Across the entries that follow, count the lines with the string "area" and reply with that count alone.

[Data shown Boundary: Start]

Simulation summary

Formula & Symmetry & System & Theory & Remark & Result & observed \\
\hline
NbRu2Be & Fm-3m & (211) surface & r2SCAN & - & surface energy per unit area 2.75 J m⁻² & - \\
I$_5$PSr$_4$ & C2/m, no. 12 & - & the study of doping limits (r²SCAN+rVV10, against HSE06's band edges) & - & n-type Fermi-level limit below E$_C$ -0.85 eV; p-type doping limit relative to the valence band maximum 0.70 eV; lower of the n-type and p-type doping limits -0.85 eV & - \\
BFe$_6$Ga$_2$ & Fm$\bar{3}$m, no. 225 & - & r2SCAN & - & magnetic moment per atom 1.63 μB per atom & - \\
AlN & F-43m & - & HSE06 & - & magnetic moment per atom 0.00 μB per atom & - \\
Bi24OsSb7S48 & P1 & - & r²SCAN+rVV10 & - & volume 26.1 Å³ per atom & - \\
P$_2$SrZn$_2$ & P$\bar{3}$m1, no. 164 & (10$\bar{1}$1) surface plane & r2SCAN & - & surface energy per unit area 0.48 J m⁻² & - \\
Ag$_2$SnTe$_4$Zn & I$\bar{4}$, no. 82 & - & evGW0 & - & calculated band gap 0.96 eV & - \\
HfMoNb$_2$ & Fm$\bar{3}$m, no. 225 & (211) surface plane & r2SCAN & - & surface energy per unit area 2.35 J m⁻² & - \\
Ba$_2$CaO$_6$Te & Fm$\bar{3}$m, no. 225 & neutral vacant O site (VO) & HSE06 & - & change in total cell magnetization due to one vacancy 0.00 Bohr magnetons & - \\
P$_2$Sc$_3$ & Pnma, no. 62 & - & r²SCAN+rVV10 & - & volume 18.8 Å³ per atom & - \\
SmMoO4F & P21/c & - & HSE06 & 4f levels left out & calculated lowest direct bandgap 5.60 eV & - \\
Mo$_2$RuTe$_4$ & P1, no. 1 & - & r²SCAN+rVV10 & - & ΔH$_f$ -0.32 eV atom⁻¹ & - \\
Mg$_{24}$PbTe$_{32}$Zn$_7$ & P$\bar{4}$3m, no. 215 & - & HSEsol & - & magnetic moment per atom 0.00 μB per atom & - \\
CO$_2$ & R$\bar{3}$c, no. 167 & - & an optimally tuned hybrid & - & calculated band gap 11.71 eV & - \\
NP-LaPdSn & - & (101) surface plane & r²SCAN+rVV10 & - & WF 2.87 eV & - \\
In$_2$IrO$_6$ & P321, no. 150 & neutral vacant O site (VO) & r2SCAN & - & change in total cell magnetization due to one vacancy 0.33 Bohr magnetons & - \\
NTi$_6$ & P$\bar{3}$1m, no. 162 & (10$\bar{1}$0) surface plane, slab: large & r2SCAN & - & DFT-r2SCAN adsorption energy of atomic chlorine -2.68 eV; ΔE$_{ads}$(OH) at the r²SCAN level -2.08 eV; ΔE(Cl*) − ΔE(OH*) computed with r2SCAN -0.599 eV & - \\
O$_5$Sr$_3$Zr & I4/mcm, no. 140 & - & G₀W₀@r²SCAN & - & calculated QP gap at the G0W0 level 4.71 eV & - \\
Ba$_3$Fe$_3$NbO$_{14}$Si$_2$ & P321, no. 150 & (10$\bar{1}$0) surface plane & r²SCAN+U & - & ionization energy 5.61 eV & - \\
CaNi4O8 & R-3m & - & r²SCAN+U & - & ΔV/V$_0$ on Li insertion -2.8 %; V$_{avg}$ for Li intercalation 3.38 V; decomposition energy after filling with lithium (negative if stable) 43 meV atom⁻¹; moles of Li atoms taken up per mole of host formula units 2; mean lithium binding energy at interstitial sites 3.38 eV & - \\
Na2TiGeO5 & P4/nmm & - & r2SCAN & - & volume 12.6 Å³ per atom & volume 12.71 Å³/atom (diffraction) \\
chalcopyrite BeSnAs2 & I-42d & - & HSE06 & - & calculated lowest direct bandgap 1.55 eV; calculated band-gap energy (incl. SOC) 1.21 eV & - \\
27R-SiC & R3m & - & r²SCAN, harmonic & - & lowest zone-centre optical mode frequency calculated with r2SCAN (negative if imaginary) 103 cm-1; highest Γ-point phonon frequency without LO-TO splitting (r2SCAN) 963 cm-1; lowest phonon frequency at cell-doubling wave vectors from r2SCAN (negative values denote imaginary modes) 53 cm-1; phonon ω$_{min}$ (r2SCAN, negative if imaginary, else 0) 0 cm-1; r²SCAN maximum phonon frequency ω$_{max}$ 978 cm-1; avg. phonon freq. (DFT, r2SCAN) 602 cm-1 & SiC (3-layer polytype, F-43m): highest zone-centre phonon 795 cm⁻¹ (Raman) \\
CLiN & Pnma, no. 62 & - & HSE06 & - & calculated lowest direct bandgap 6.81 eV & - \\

[Data shown Boundary: End]

Written response:
3